At 5 AM, Gus yells up the stairs, “There’s a dead guy in the walk-in!” and disrupts Julia Snowden’s work-exhausted sleep. The yelling continues until she joins Gus in the restaurant, ready to disprove this absurd idea so she can go back to bed. She enters the walk-in and sees…a dead guy. Julia is now fully awake. I prefer radio alarms, but that’s just me.

 

The dead guy sat at the restaurant bar the night before, but none of the other diners seemed to notice him. So, who is he? How did he get into the walk-in? The restaurant had been closed and locked at 1 AM after cleanup. Chris (Julia’s boyfriend and partner in the restaurant) would have noticed the leftover customer, so the body dump happened after then. The man has no ID, no bullet holes, and there is no blood on the floor.

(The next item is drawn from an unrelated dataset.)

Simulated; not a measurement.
{"formula": "Au2Al", "space_group": "I4/mmm", "property": "optical response and colour of a metal", "method": {"name": "r²SCAN", "program": "dft", "known_error": "In our tests on 21 metals, its reflectance near 633 nm missed the measured one by 4 percentage points in the median, but by 19 to 28 in copper, TiN and AuAl₂, and in an earlier test by 38 in VN."}, "notes": ["The spectrum is that of independent particles, without local fields or spin–orbit coupling. The free electrons' damping isn't calculated, but taken as 0.1 eV. The transitions between bands are smeared by 0.1 eV, and their lifetimes, which would smooth peaks and dips, are left out.", "A reflectance is a flat surface's at normal incidence, and the colour is that of its mirror reflection in daylight. They and ε are means over polarisations. The film is free-standing and has that mean ε, and the sunlight is AM1.5G. The sphere is far smaller than the wavelength, and a value for a range is a mean over photon energy. The dip is the lowest clear local minimum from 390 to 750 nm, and its place is only rough.", "r²SCAN puts the filled d bands of Au too high, so any transitions from them begin too low, in a true metal by some tenths of an eV.", "The lowest plasmon is taken as the first energy at which ε₁ rises through zero with an ε₂ under 2, or under 5 if that zero is sharp. The strongest peak of energy loss can lie far higher. Over 8 eV ε₁ often grazes zero, so the plasmon can be many eV wide, and another zero could have counted. Its energy hasn't been tested against measurement.", "The remaining notes are on the crystal's structure and ground state.", "A real form can lie above another if it is made at high pressure or temperature. DFT can also misrank two forms, as r²SCAN puts rutile above anatase, and hcp Co above bcc."], "structure": {"cell": {"a": 3.336, "c": 8.829}, "sites": [["Au", "4e", 0, 0, 0.3441], ["Al", "2a", 0, 0, 0]], "relaxed_in": "r²SCAN", "starting_structure": "a calculated one from the Materials Project"}, "values": {"unscreened_plasma_energy_of_free_electrons_eV": 7.57, "least_unscreened_plasma_energy_over_polarisations_eV": 6.52, "polarisation_of_plasmon_and_onset": "across c", "lowest_plasmon_eV": 15.25, "interband_onset_eV": null, "reflectance_percent": {"450 nm": 59, "550 nm": 59, "633 nm": 66, "650 nm": 67}, "permittivity_at_633_nm": {"ε1": -7.3, "ε2": 20}, "dip_in_reflectance": {"wavelength_nm": 520, "reflectance_percent": 56}, "interband_ε2": {"0.5 eV": 6.5, "0.75 eV": 8.8, "1 eV": 14, "1.25 eV": 23, "1.5 eV": 21, "2 eV": 19, "3 eV": 14, "5 eV": 4.5}, "plasmonic_quality_−ε1/ε2_at_633_nm": 0.36, "colour_CIELAB": {"L*": 82, "a*": 5, "b*": 1, "C*": 5}, "sunlight_absorbed_by_an_opaque_piece_percent": 32, "daylight_through_a_10_nm_film_percent": 23, "width_of_hyperbolic_range_eV": 0.0, "absorption_of_a_small_sphere_in_water_um2_per_um3": {"400 to 700 nm": 15, "700 to 1350 nm": 4.5}, "mean_interband_ε2_from_800_to_2500_nm": 16}, "ground_state": {"method": "r²SCAN", "program": "dft", "energy_above_hull_meV_per_atom": 14, "magnetic_order": "none"}, "notes_on_the_results": {"notes": ["The free electrons' plasma energy is 7.57 eV (8.0 across c and 6.5 along c). The plasmon is given for light polarised across c, where the crystal conducts best. That polarisation's ε₁ first rises through zero at 5.98 eV, but with an ε₂ of 3.7 that is too damped to count as a plasmon. With such a loss a zero counts only if its width is under a fifth of its energy, and this one's is 3.24 eV. The lowest zero that is sharp, or has little loss, is the plasmon at 15.25 eV.", "Up to 8 eV, the mean ε₂ of the transitions between bands has a local peak of 26 at 1.4 eV. For light polarised across c, the ε₂ of the transitions between bands is already over 1 at 0.3 eV, the lowest energy that is looked at, so no onset is given. A clear window, in which it stays under 1 just above the plasmon, is looked for only where the plasmon lies under 5 eV.", "At 633 nm, by axis, ε is −12 + 14i across c and 2.7 + 31i along c. Depending on the polarisation, it reflects 69% across c and 59% along c, a contrast of 10 points.", "The absorption of a small sphere of it in water has no strong, clear peak between 0.5 and 5 eV, but rises to 113 μm² per μm³ by 5 eV. The sphere's plasmon needs ε₁ near −3.5 and a small ε₂.", "From 1.34 eV to 2.15 eV, ε₁ is negative for one polarisation and positive for another, and that is the widest of several such stretches. But to count as hyperbolic it has to be larger in size than ε₂ in both, and no such range is 0.05 eV wide. Within that stretch it comes nearest at 1.59 eV, where ε is −21 + 22i across c and 14 + 20i along c.", "The remaining notes are on the crystal's structure and ground state.", "The crystal lies 14 meV per atom above another structure of this formula, one built by analogy in space group Cmc2_1."]}, "run_times": {"this_property": ["r²SCAN single point with independent-particle optics (3 atoms, 1,200 k-points, 16 empty bands): 69 s on 4 vCPUs (AMD EPYC)."]}}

Aside from the why, how and where did the guy die?

 

During “Fogged Inn,” Ross presents us with a thoroughly entertaining variation on the locked room puzzle, complete with a cast of Agatha Christie type retirees who reveal their connections to each other over the course of the clever, multi-layered tale. To add to the intrigue, they had received gift certificates for the same night the dead guy appeared, but Julia has no record of who purchased the certificates. And, more baffling, none of those guests acknowledged knowing each other during the long evening.

 

As the story evolves and decades old secrets are exposed, the past overshadows the present. Dysfunctional relationships are uncovered, with unintended consequences and tragic events as the fallout. The more Julia discovers, the more items linked to the past start disappearing, and the greater the danger that surrounds her.

 

The wonderful ensemble characters return to enthrall us with changes in Gus’ life and in the naturally developing relationship between Julia and Chris. Julia’s childhood friend, the Police Officer Jamie Dawes, is involved in the investigation, Binder & Flynn return as the irritating State cops, and Chris’ talents are revealed in delicious ways. Family members drop in, lending support, and Julia’s acceptance into small-town living seems almost certain when she’s invited to join Sit’n’Knit.

 

Because the story takes place in the winter, there is no clambake in “Fogged Inn.” Happily, there is still a lot of cooking going on and wonderful recipes to be found at the end of the book. We get a look at what winter in a tourist town is like when all the tourists are gone, where the locals scramble to earn a living and gather at the local watering hole (Gus’s place) to trade stories. Julia and Chris share restaurant space with Gus, the lovable grump that owns and runs Gus’s at breakfast and lunch. Julia and Chris take over only for the dinner crowd, just for the off-season, as Gus’s Too.

 

As with the rest of the series, Ross blends hardy New England life and the mystery together beautifully, so that readers enjoy learning about coastal Maine, wonderful food, and our favorite people while the bodies pop up.

 

Congratulations to Barbara Ross for this well-deserved Agatha nomination for “Fogged Inn.” Malice Domestic attendees will vote at our convention at the end of April, 2017.